* **Goal of the exercise**: List every cache level that the forum post below about tckgen performance names, in order of first appearance.

* **Document passage**:
OK, not too sure what you meant with that last edit: I thought you said tckgen
throughput was maxing out after a few threads. Did that last statement of yours refer to a different command line…?
Otherwise, your thinking is spot on, but in practice the effect of L3 cache misses is nothing like the effect of L1 cache misses. What I’ve found is that for a standard run of tckgen
, performance is not L2 or L3 cache limited, and performance increases linearly with the number of threads, and even keeps improving slightly when the number of threads exceeds the core count - the latter being due to allowing the CPU to run threads that might have data available when the currently running ones stall on IO.
For a standard run of tckgen
, the amount of work performed for each step is relatively large, so latency of data fetches doesn’t have an enormous impact. We optimise the data layout to have contiguous per-voxel SH coefficients in RAM prior to starting processing, which really helps with cache utilisation, and improved performance by 2-3× when I was testing it (quite a few years ago now). Tracks get written out at a relatively leisurely pace compared to the bandwidth that the system will be capable of, and besides this doesn’t have any latency implications - the data are being written out and are no longer needed by the CPU.

* **Record excerpts**:
MEAM (force field) predicts that L12 Fe₃Pt has a wavenumber of the lowest-lying optical phonon at the Brillouin zone centre (negative if imaginary) of 144.9 cm-1.
MACE-MPA-0 (machine-learned potential) predicts that tetragonal VMnGa (#107) has a second-order elastic constant C44 of 96.12 GPa, a VRH Poisson's ratio of 0.260, a longitudinal wave speed cL in a polycrystal of 5.855 km s⁻¹, a speed of sound (shear waves, polycrystal) of 3.334 km s⁻¹ and a Debye temperature derived from elastic moduli of 469.6 K.
DFT (PBEsol) predicts that monoclinic Cu₂HgGeS₂Te₂ (#5) ((010) biaxial strain, ε = -2%) has a ΔE vs. the undeformed cell of 4.093 meV/atom and an average in-plane stress (tensile positive) of -1.417 GPa.
r2SCAN meta-GGA predicts that orthorhombic stannous sulfide (#62) ((010) biaxial strain, ε = -3.6%) has a cell parameter a of 10.94 Å, a unit cell dimension b of 4.041 Å, a length of lattice vector c of 4.385 Å, a density of 5.167 g/cm3, a mean distance to the closest neighbouring atom of 2.622 Å and a min. S–1NN distance of 2.622 Å. Experimentally, SnS (orthorhombic, Pnma) has a = 4.329 Å (a, setting, XRD, on the paper's own axes). Experimentally, unstrained SnS (Pnma) has a density of 5.27 g/cm³.
PET-MAD-S 1.6 (machine-learned potential) predicts that W2S3O3 (C2/m) has a cell volume per atom of 20.8 Å^3/atom.
r2SCAN meta-GGA gives monoclinic InB₃Sb₄ (#8) a formation enthalpy of 0.40 eV per atom.
DD-PBE0 gives tetragonal NaAlS₂ (#122) (at the lattice parameters of AgAlS₂) a calculated band gap of 5.80 eV.
MACE-MPA-0 (machine-learned potential) predicts that monoclinic CdHg₃ZnSTe₄ (#8) has a speed of sound (shear waves, polycrystal) of 1.498 km s⁻¹ and a Debye temperature derived from elastic moduli of 155.6 K.
rVV10 gives tetragonal CsMnAs (#129) (remark: not the ground state) a net magnetic moment μ of 0.68 μ_B/atom.
DFT-LDA gives CrB-type YGe a near-Fermi-level density of states (DOS, window half-width ≈ 0.2 eV) of 0.493 states/eV per atom and an average Fermi velocity of 4.595 10⁵ m/s.
r2SCAN meta-GGA predicts that orthorhombic InB₄Sb₅ (#44) has a near-Fermi-level density of states (DOS, window half-width ≈ 0.2 eV) of 0.071 states/eV per atom.
rev-vdW-DF2 predicts that rhombohedral ScSI (#166) has a calculated band gap of 1.58 eV.
revPBE0 predicts that rhombohedral Sn₂Pb₃Se₂Te₃ (#160) has a calculated minimum direct energy gap of 1.238 eV.
r2SCAN meta-GGA predicts that tetragonal ZnInAlS₄ (#82) ((100) biaxial strain, ε = -1.5%) has a ΔE vs. the undeformed cell of 2.169 meV/atom and an average in-plane stress (tensile positive) of -1.045 GPa.
WC predicts that tetragonal Sc₂AsN (#123) has a near-Fermi-level density of states (DOS, window half-width ≈ 0.2 eV) of 0.079 states/eV per atom.
r2SCAN meta-GGA predicts that Ti4InSiN2 (P-6m2) has a phonon-induced electrical resistivity parallel to the basal plane at 300 K of 30.84 μΩ-cm, a ρc (phonon-limited, 300 K) of 78.06 μΩ-cm, a λe-ph of 0.604 and an electronic mean free path at T = 300 K of 4.096 nm.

GGA-PBE gives Mg4ZnCdO6 (space group Pm, No. 6) (under biaxial strain of +1% in the (001) plane) (remark: doubtful) a reciprocal of the direction-averaged inverse hole effective mass of 1.998 mₑ. r²SCAN gives CsTlHBr (space group P4mm, No. 99) a reciprocal of the direction-averaged inverse hole effective mass of 0.775 mₑ. GGA-PBE gives Cd2SSe (space group R3m, No. 160) (strained +3.6% in shear between [11-20] and [0001]) a reciprocal of the direction-averaged inverse hole effective mass of 0.206 mₑ, a total energy per atom referenced to zero strain of 1.560 meV per atom and a shearing stress of 0.497 GPa. GGA-PBE predicts that ScInGaN3 (space group P3m1, No. 156) (remark: doubtful) has a reciprocal of the direction-averaged inverse hole effective mass of 0.693 mₑ. GGA-PBEsol predicts that Mg5Se4Te (space group I-4m2, No. 119) has a reciprocal of the direction-averaged inverse hole effective mass of 0.709 mₑ. GGA-PBE predicts that Cu3BrI2 (space group Cm, No. 8) (Cm-type ordering) has a reciprocal of the direction-averaged inverse hole effective mass of 0.457 mₑ and a total energy with respect to the Imm2-ordered phase of 2.524 meV per atom. rev-vdW-DF2 predicts that W2Mo2S3Te5 (space group Pm, No. 6) (remark: doubtful: the gap is so narrow that the bands may be inverted) has a reciprocal of the direction-averaged inverse hole effective mass of 0.760 mₑ. GGA-PBEsol gives CsTlCl3 (space group Fm-3m) a reciprocal of the direction-averaged inverse hole effective mass of 0.576 mₑ. GGA-PBEsol gives Mg4SSeTe2 (space group P1, No. 1) (remark: doubtful) a reciprocal of the direction-averaged inverse hole effective mass of 0.599 mₑ. GLLB-SC predicts that matlockite (PbFCl) (space group P4/nmm, No. 129) has a reciprocal of the direction-averaged inverse hole effective mass of 0.927 mₑ. r²SCAN+rVV10 predicts that Ruddlesden–Popper Na2La2Ti3O10 (2 GPa) (remark: doubtful) has a reciprocal of the direction-averaged inverse hole effective mass of 1.538 mₑ. DFT-LDA predicts that SrCa3Zn2N4 (space group Amm2, No. 38) (remark: doubtful) has a reciprocal of the direction-averaged inverse hole effective mass of 0.760 mₑ. DFT-LDA gives Mg3SSeTe (space group Imm2, No. 44) (remark: doubtful) a reciprocal of the direction-averaged inverse hole effective mass of 0.706 mₑ. rev-vdW-DF2 predicts that Sn2HfS5Se (space group P3m1, No. 156) has a reciprocal of the direction-averaged inverse hole effective mass of 0.551 mₑ. DFT-LDA gives AsTaO4 (space group Cmmm, No. 65) a reciprocal of the direction-averaged inverse hole effective mass of 1.729 mₑ. DFT-LDA gives HgZn5Se6 (space group Pm, No. 6) (under biaxial strain of +2% in the (001) plane) a reciprocal of the direction-averaged inverse hole effective mass of 0.174 mₑ, a total energy per atom referenced to zero strain of 7.069 meV per atom and an avg. in-plane stress (+ = tension) of 2.432 GPa. GGA-PBE gives BePb4SSe4 (space group I4mm, No. 107) a reciprocal of the direction-averaged inverse hole effective mass of 0.464 mₑ. DFT-LDA gives KScPb2O6 (space group Amm2, No. 38) (in the unit cell of KScTi2O6) (remark: doubtful) a reciprocal of the direction-averaged inverse hole effective mass of 1.435 mₑ. GGA-PBE gives marcasite-type osmium diphosphide (remark: doubtful) a reciprocal of the direction-averaged inverse hole effective mass of 0.932 mₑ. GLLB-SC predicts that YScTa2O8 (space group P2, No. 3) (under biaxial strain of +1.6% in the (001) plane) (remark: doubtful) has a reciprocal of the direction-averaged inverse hole effective mass of 2.997 mₑ. GGA-PBE predicts that Sr2ZrHfO6 (space group P4/mmm) (remark: doubtful) has a reciprocal of the direction-averaged inverse hole effective mass of 1.300 mₑ. GGA-PBE predicts that CsCdF2I (space group Pmmm) (on the lattice of CsPbF2I) (remark: doubtful) has a reciprocal of the direction-averaged inverse hole effective mass of 1.520 mₑ. GGA-PBE predicts that Sc3InAlN5 (space group Cm, No. 8) has a reciprocal of the direction-averaged inverse hole effective mass of 0.520 mₑ. WC predicts that HfTiO4 (space group P21/c) has a reciprocal of the direction-averaged inverse hole effective mass of 2.524 mₑ. PBE+D3(BJ) predicts that InGaSeS (space group P3m1, No. 156) has a reciprocal of the direction-averaged inverse hole effective mass of 0.213 mₑ. GFN1-xTB (tight binding) predicts that WMoSe4 (space group P-6m2, No. 187) (under biaxial strain of +1.2% in the (0001) plane) has a reciprocal of the direction-averaged inverse hole effective mass of 0.625 mₑ, a total energy per atom referenced to zero strain of 3.019 meV per atom and an avg. in-plane stress (+ = tension) of 2.031 GPa. GGA-PBEsol predicts that GaAlO3 (space group Cm, No. 8) (3 GPa) (remark: doubtful) has a reciprocal of the direction-averaged inverse hole effective mass of 3.342 mₑ. r²SCAN predicts that cubic BZO ((001)-plane biaxial strain: +3%, cell clamped out of plane) (remark: doubtful) has a reciprocal of the direction-averaged inverse hole effective mass of 1.311 mₑ. GGA-PBE predicts that Cd5S3Se2 (space group Cm) (-3% biaxial strain in the (001) plane) has a reciprocal of the direction-averaged inverse hole effective mass of 0.231 mₑ, a total energy per atom referenced to zero strain of 9.408 meV per atom and an avg. in-plane stress (+ = tension) of -1.845 GPa. optB88-vdW predicts that CsCl-type cesium bromide (space group Pm-3m, No. 221) (remark: doubtful) has a reciprocal of the direction-averaged inverse hole effective mass of 1.261 mₑ. rev-vdW-DF2 gives SnGeO2 (space group Cmc2_1, No. 36) a reciprocal of the direction-averaged inverse hole effective mass of 1.008 mₑ. GGA-PBEsol predicts that Sr2ScTaO6 (space group P4/mmm, No. 123) (remark: doubtful) has a reciprocal of the direction-averaged inverse hole effective mass of 1.422 mₑ.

* **Answer to this task**: L3, L1, L2